Grindcore is punk played on cocaine or you can call it “Protest music”. When we formed the band, we didn’t know what grindcore was. Arif wanted to do death/grind which is essentially death metal and grindcore combined. My knowledge of that scene wasn’t strong and I didn’t force myself to be part of grindcore so most of my written pieces sounded more like punk rock than anything. From there, we slowly translated them to fit Grindcore. When we first started playing shows, we realised that we are a very small time band. We covered that by being drunk and just plunging into it. (laughs) From there, we started getting invites to show and for now, there’s only us and “Demisor.” Not everyone plays grindcore so when we came out; people were hyped up. We were never the “in-scene-kids” and more like outsiders. As the years went by, rumors started that we are arrogant and are being sell-outs because we got signed onto a label, (in the punk scene getting signed is not a good thing.) It didn’t bother us much. Gradually, our music started evolving, and now there are more melodies in our pieces. People are naturally more receptive now!
Word is spreading like wild-fire that you guys will be playing at Glastonbury, congratulations! What has been the highlight since being in the band?
The biggest highlight for us was when we were touring with a band called “Maruta” from the US and towards the end of the tour, we played on a farm in France. It is a punk squat, but they tried to cultivate a farm there. We had this goat stuck with us throughout the entire time. It even hung out with us during a show – pretending to be in-the-know. It was a funny experience because everyone was looking at the goat instead of us.

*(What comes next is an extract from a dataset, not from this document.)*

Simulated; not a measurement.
{"formula": "SrSc2O4", "space_group": "Pnma", "property": "effective masses", "method": {"name": "r²SCAN without spin–orbit coupling or phonons, as the bare bands' conductivity masses, averaged over each edge's carriers at 300 K", "program": "Our DFT code and BoltzTraP2 26.3.1", "known_error": "In our tests against HSE06 with spin–orbit coupling, r²SCAN's mean masses were 8% off for the electrons of 12 semiconductors and 13% off for the holes of nine, which were mostly too light."}, "notes": ["A carrier's mass is the harmonic mean over directions.", "The distance to the next band is the least at one k-point, among the states within 0.1 eV of the edge.", "The remaining notes are on the crystal's structure and ground state.", "The gap in r²SCAN is typically 20 to 30% too narrow, by our tests."], "caution": "The crystal's structure or ground state is in some doubt; see the notes after the results.", "structure": {"cell": {"a": 9.696, "b": 3.186, "c": 11.296}, "sites": [["Sr", "4c", 0.2447, 0.25, 0.1536], ["Sc", "4c", 0.0697, 0.25, 0.39], ["Sc", "4c", 0.0787, 0.25, 0.8939], ["O", "4c", 0.0745, 0.25, 0.5738], ["O", "4c", 0.2925, 0.25, 0.8403], ["O", "4c", 0.3834, 0.25, 0.5204], ["O", "4c", 0.4783, 0.25, 0.2834]], "relaxed_in": "r²SCAN", "starting_structure": "a calculated one from the Alexandria database"}, "values": {"electron_mass_mₑ": 0.91, "electron_masses_by_direction_mₑ": {"along b": 0.54, "along c": 1.1, "along a": 1.7}, "electron_density_of_states_mass_mₑ": 0.99, "effective_density_of_conduction_states_at_300_K_per_cm3": 2.5e+19, "conduction_bottom_at": "Γ", "distance_to_the_next_conduction_band_eV": 0.25, "hole_mass_mₑ": 2.4, "hole_masses_by_direction_mₑ": {"along a": 2.1, "along c": 2.1, "along b": 3.3}, "hole_density_of_states_mass_mₑ": 3.8, "effective_density_of_valence_states_at_300_K_per_cm3": 1.8e+20, "valence_top_at": "Γ", "distance_to_the_next_valence_band_eV": 0.0}, "ground_state": {"method": "r²SCAN", "program": "our DFT code", "energy_above_hull_meV_per_atom": 0, "magnetic_order": "none"}, "notes_on_the_results": {"notes": ["The remaining notes are on the crystal's structure and ground state.", "Only estimates put some other structures of this formula higher, so one may still be lower. They rest partly on a stored DFT result in ABINIT's r²SCAN, shifted by a fit to the scale of our DFT code's r²SCAN, and partly on a structure that a learned potential relaxed, and DFT didn't."]}, "run_times": {"this_property": ["Our DFT code, r²SCAN single point with band energies, 6 runs (28 atoms, 24 k-points): from 7 s (bands at 40 k-points) to 56 s (bands at 320 k-points) on 16 vCPUs (AMD EPYC), summing to 3.1 min.", "BoltzTraP2, band interpolation and Boltzmann transport (28 atoms, 12 bands, 443 irreducible k-points): 14 s on 4 vCPUs (AMD EPYC).", "Together these used 51 vCPU-minutes."]}}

What was your first guitar? Curious question – have you ever named your guitars?
My first guitar was an Epiphone LP-100, and no I have never named any of my guitars!
How do you stay relevant in the grindcore industry after all these years? Any advice to give other musicians that have lost faith?
I don’t know if we stay relevant, but we stay true to what we want to do and who we are. If you lose your faith, then I think you should just drop it. But if you wish to pursue it, you have to understand there are a lot of sacrifices to be made. If you feel that it’s right and makes you happy, then you should go straight for it.
Is there an overarching philosophy that guides your life?
I don’t have one, I am the non-believer.
Your desert island choices for –
Film: Usual suspects. That was a great movie.
Music: Mariah Carey “When you believe.”
Any person in history for conversation: If I am being dramatic, my dad. But if I’m not dramatic and want to be relevant, Adam West.